To some extent, we are still in that zeitgeist. While youth are generally preoccupied with the present and the future, ideas about legacy and tradition are often the obsession of older folks. Perhaps that is why, as I age, I am more and more drawn to poets and works of poetry that examine earlier historical periods.

One of the best books I’ve recently read is Berkeley poet JIM POWELL’S Substrate; in it, he offers a fascinating group of poems written in the voices of (mostly) 19th-century explorers and chroniclers, witnesses to the settlement of the western United States and Pacific coast to Alaska. These persona poems sent me frequently to Google to cull background; aside from being thought-provoking, the poems are like chewy nougat, rich and fun to read.

I’m fascinated by what ALETA GEORGE of Suisun City and SUSAN PARKER of Benicia are doing, excavating the writings of pioneer women of the West. George is writing a biography of Ina Coolbrith (pictured above), California’s first poet laureate, while Parker is ranging old bookstores in search of forgotten poems by 19th- century women poets. I‘m looking forward to reading the collection by early-California poet NORA MAY FRENCH, which MARVIN R. HIEMSTRA brought to my attention in this issue of BAPSR. And I just finished a book of poems written in the voice of George Shannon, the youngest of the Lewis & Clark Corps of Discovery who tracked across two-thirds of the nascent United States in 1803-1805 to find a water passage to the Pacific. Shannon was written by a Florida poet and professor, CAMPBELL MCGRATH, but the character he brings to life is my 5th great-grandfather who initiated a migration that eventually brought my mother’s family to California.

Many of us avoid “historical” books because we fear we lack sufficient knowledge to grasp allusions and references. For that reason, I had avoided John Milton‘s “Paradise Lost” most of my life until recently; with a group of fearless friends, we tackled reading the English epic out loud. What an amazing work of poetry it is; Milton is a poet’s poet! Our efforts have been rewarded with trance-inducing moments steeped in the glorious beauty of Milton‘s imagination and word textures, and is images and poetic rhythms. 

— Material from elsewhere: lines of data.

Relaxed crystal structures

Mn3Ga2O8 (C2/m), relaxed in r2SCAN+U:
{"group": "C2/m", "cell": {"a": 9.516, "b": 5.592, "c": 5.311, "beta": 92.54}, "sites": [["Mn", "2a", 0, 0, 0], ["Mn", "4h", 0, 0.2524, 0.5], ["Ga", "4i", 0.2942, 0, 0.9292], ["O", "4i", 0.0907, 0, 0.325], ["O", "4i", 0.3928, 0, 0.6389], ["O", "8j", 0.1319, 0.2274, 0.882]]}

Mn3Ga2O8 (C2/m), relaxed in r2SCAN+U:
{"group": "C2/m", "cell": {"a": 10.18, "b": 5.893, "c": 5.926, "beta": 128.95}, "sites": [["Mn", "2b", 0, 0.5, 0], ["Mn", "4e", 0.25, 0.25, 0], ["Ga", "4i", 0.1261, 0, 0.3365], ["O", "4i", 0.2602, 0, 0.7384], ["O", "4i", 0.2518, 0, 0.2086], ["O", "8j", 0.9939, 0.2638, 0.2162]]}

PrMn2O5 (Pbam), relaxed in r2SCAN+U:
{"group": "Pbam", "cell": {"a": 7.588, "b": 8.686, "c": 5.739}, "sites": [["Pr", "4g", 0.1427, 0.3273, 0], ["Mn", "4e", 0, 0, 0.2584], ["Mn", "4h", 0.0889, 0.6489, 0.5], ["O", "4f", 0, 0.5, 0.2796], ["O", "4g", 0.1549, 0.0505, 0], ["O", "4h", 0.1513, 0.0617, 0.5], ["O", "8i", 0.0961, 0.7944, 0.251]]}
Relaxed structures: WSnS3Se

In WSnS3Se, every Sn atom was replaced by Ti, Zr or Hf. Each began in the structure of WSnS3Se, and the atoms and the lattice relaxed within its symmetry.

WTiS3Se (P3m1), unstable to distortion according to a learned potential, relaxed in rev-vdW-DF2 (VASP):
{"group": "P3m1", "cell": {"a": 3.315, "c": 11.944}, "sites": [["S", "1a", 0, 0, 0.0002], ["S", "1b", "1/3", "2/3", 0.2449], ["S", "1c", "2/3", "1/3", 0.759], ["Se", "1a", 0, 0, 0.4896], ["Ti", "1c", "2/3", "1/3", 0.1225], ["W", "1b", "1/3", "2/3", 0.6338]]}

WZrS3Se (P3m1), unstable to distortion according to a learned potential, relaxed in rev-vdW-DF2 (VASP):
{"group": "P3m1", "cell": {"a": 3.473, "c": 11.949}, "sites": [["S", "1a", 0, 0, 0.9924], ["S", "1b", "1/3", "2/3", 0.252], ["S", "1c", "2/3", "1/3", 0.7521], ["Se", "1a", 0, 0, 0.497], ["W", "1b", "1/3", "2/3", 0.6344], ["Zr", "1c", "2/3", "1/3", 0.1221]]}

WHfS3Se (P3m1), unstable to distortion according to a learned potential, relaxed in rev-vdW-DF2 (VASP):
{"group": "P3m1", "cell": {"a": 3.456, "c": 11.979}, "sites": [["Hf", "1c", "2/3", "1/3", 0.122], ["S", "1a", 0, 0, 0.9945], ["S", "1b", "1/3", "2/3", 0.2497], ["S", "1c", "2/3", "1/3", 0.7525], ["Se", "1a", 0, 0, 0.4968], ["W", "1b", "1/3", "2/3", 0.6345]]}

WTiS3Se (P3m1), held on the lattice of WSnS3Se, relaxed in rev-vdW-DF2 (VASP):
{"group": "P3m1", "cell": {"a": 3.503, "c": 11.963}, "sites": [["S", "1a", 0, 0, 0.0057], ["S", "1b", "1/3", "2/3", 0.238], ["S", "1c", "2/3", "1/3", 0.7514], ["Se", "1a", 0, 0, 0.4983], ["Ti", "1c", "2/3", "1/3", 0.1218], ["W", "1b", "1/3", "2/3", 0.6348]]}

Many of us -- young and old--long to find ourselves in history’s mirror; poets hold up the most polished and emotionally truthful mirrors to help us identify who we are: as a people, as speakers of a particular language with all of its history, and as modern-day men and women struggling through the challenges of daily life.

Poets have a responsibility to re-view what we are conventionally taught.

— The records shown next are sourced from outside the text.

Relaxed structures: Rb4SnO4

A uniaxial stress strained Rb4SnO4 along [100]. Positive strain is tensile. The atoms and the rest of the lattice relaxed, so that the only stress is the imposed one.

Rb4SnO4 (P-1), relaxed in PBE (GPAW):
{"group": "P-1", "cell": {"a": 6.908, "b": 6.915, "c": 10.264, "alpha": 71.73, "beta": 79.69, "gamma": 66.5}, "sites": [["O", "2i", 0.0395, 0.2965, 0.3745], ["O", "2i", 0.1275, 0.1605, 0.0948], ["O", "2i", 0.4501, 0.8532, 0.3494], ["O", "2i", 0.454, 0.3363, 0.1894], ["Rb", "2i", 0.2224, 0.9601, 0.6179], ["Rb", "2i", 0.2436, 0.7648, 0.026], ["Rb", "2i", 0.2528, 0.4052, 0.8368], ["Rb", "2i", 0.2726, 0.5121, 0.439], ["Sn", "2i", 0.2724, 0.1556, 0.2475]]}

Rb4SnO4 (P-1), +1% uniaxial strain along [100], relaxed in PBE (GPAW):
{"group": "P-1", "cell": {"a": 6.945, "b": 6.976, "c": 10.202, "alpha": 79.75, "beta": 71.73, "gamma": 65.91}, "sites": [["O", "2i", 0.1502, 0.5509, 0.6506], ["O", "2i", 0.1608, 0.1226, 0.0954], ["O", "2i", 0.2951, 0.0402, 0.3759], ["O", "2i", 0.3319, 0.4504, 0.1876], ["Rb", "2i", 0.0425, 0.7774, 0.3806], ["Rb", "2i", 0.2358, 0.7553, 0.9727], ["Rb", "2i", 0.4044, 0.2499, 0.8388], ["Rb", "2i", 0.4901, 0.7272, 0.5606], ["Sn", "2i", 0.1533, 0.2707, 0.2478]]}

Rb4SnO4 (P-1), +2% uniaxial strain along [100], relaxed in PBE (GPAW):
{"group": "P-1", "cell": {"a": 7.003, "b": 7.046, "c": 10.105, "alpha": 79.97, "beta": 71.86, "gamma": 65.12}, "sites": [["O", "2i", 0.1558, 0.5534, 0.6518], ["O", "2i", 0.1619, 0.1121, 0.0966], ["O", "2i", 0.2921, 0.0413, 0.3789], ["O", "2i", 0.3244, 0.4444, 0.1842], ["Rb", "2i", 0.0474, 0.7777, 0.3777], ["Rb", "2i", 0.2369, 0.752, 0.9699], ["Rb", "2i", 0.4024, 0.2433, 0.8424], ["Rb", "2i", 0.4943, 0.7268, 0.5599], ["Sn", "2i", 0.1491, 0.2674, 0.2483]]}

Rb4SnO4 (P-1), +3% uniaxial strain along [100], relaxed in PBE (GPAW):
{"group": "P-1", "cell": {"a": 7.118, "b": 7.118, "c": 9.927, "alpha": 72.33, "beta": 80.64, "gamma": 63.88}, "sites": [["O", "2i", 0.0448, 0.2848, 0.3853], ["O", "2i", 0.0899, 0.164, 0.0994], ["O", "2i", 0.434, 0.3095, 0.1766], ["O", "2i", 0.4402, 0.8326, 0.3439], ["Rb", "2i", 0.2204, 0.941, 0.6291], ["Rb", "2i", 0.2303, 0.3953, 0.8497], ["Rb", "2i", 0.2564, 0.7591, 0.0379], ["Rb", "2i", 0.2734, 0.4974, 0.4421], ["Sn", "2i", 0.2609, 0.1405, 0.2492]]}

Rb4SnO4 (P-1), +3% uniaxial strain along [100], other dimensions held, relaxed in PBE (GPAW):
{"group": "P-1", "cell": {"a": 6.947, "b": 7.114, "c": 10.277, "alpha": 79.39, "beta": 71.57, "gamma": 65.88}, "sites": [["O", "2i", 0.1501, 0.554, 0.6502], ["O", "2i", 0.1585, 0.1254, 0.0967], ["O", "2i", 0.2943, 0.0419, 0.3756], ["O", "2i", 0.3307, 0.4473, 0.1875], ["Rb", "2i", 0.0465, 0.7731, 0.3827], ["Rb", "2i", 0.2369, 0.7544, 0.9748], ["Rb", "2i", 0.4008, 0.2485, 0.8385], ["Rb", "2i", 0.4887, 0.7291, 0.5611], ["Sn", "2i", 0.1526, 0.2696, 0.248]]}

The bias toward subjectivity and personal history in  much modern poetry often lacks larger historical context. It sometimes leaves me feeling a bit claustrophobic. I appreciate writers who reach for a bigger picture even when it means research and examination of our own ancestors and their roles in our more intimate histories. Whether or not we concern ourselves with legacy and tradition, we are still standing on the shoulders of those who came before: we all write out of traditions. Unacknowledged, we repeat timeworn clichés and unimaginative figurative tropes. Acknowledged and embraced, we can break-forward into the past, with the refreshing insights, the kind for which the greatest poets are known.                 

Shannon by Florida poet Campbell McGrath (Harper Collins Publishers, New York: 2009) tells the story of George Shannon, the youngest member of the Lewis & Clark Corps of Discovery (1803-1805). Shannon had a habit of getting lost (well, he was a scout . . .) and nearly starved to death during a two-week separation from the corps. McGrath imagines what he might have been experiencing, thinking and feeling during this gap of time, including a possible mental dissociation that would have been the natural result of hunger, isolation, and fear.